I have an O(n^3)
matrix multiplication function in C
.
void matrixMultiplication(int N, double **A, double **B, double **C, int threadCount) {
int i = 0, j = 0, k = 0, tid;
pragma omp parallel num_threads(4) shared(N, A, B, C, threadCount) private(i, j, k, tid) {
tid = omp_get_thread_num();
pragma omp for
for (i = 1; i < N; i++)
{
printf("Thread %d starting row %d\n", tid, i);
for (j = 0; j < N; j++)
{
for (k = 0; k < N; k++)
{
C[i][j] = C[i][j] + A[i][k] * B[k][j];
}
}
}
}
return;
}
I am using OpenMP
to parallelize this function by splitting up the multiplications.
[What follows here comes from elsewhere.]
With rev-vdW-DF2, we obtain for CCH2CH2CH(O)CHC(a) → CCH2CHCH(O)CHC(a) + H(a) on the Ru(0001) facet (remark: this method missed its lab check) an activation barrier from the adsorbed reactant of 1.08 eV.
With RPBE//rev-vdW-DF2, we obtain for NH3* → NH2* + H* on Mo(110) already carrying 2.7 × 10¹⁴ CH2CHCH2/cm² (1.12 nm² cell) (remark: the barrier may be too high, as the path starts above the reactants' lowest state) an activation barrier from the adsorbed reactant of 0.97 eV, a reverse activation barrier from the separately adsorbed products of 1.79 eV and an energy of the transition state less that on the clean surface, both relative to the gas of 0.42 eV.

I am performing this computation on square matrices of size N = 3000
with a 1.8 GHz Intel Core i5
processor.
This processor has two physical cores and two virtual cores. I noticed the following performances for my computation
- 1 thread: 526.06s
- 2 threads: 264.531
- 3 threads: 285.195
- 4 threads: 279.914
I had expected my gains to continue until the setting the number of threads equal to four. However, this obviously did not occur.
Why did this happen? Is it because the performance of a core is equal to the sum of its physical and virtual cores?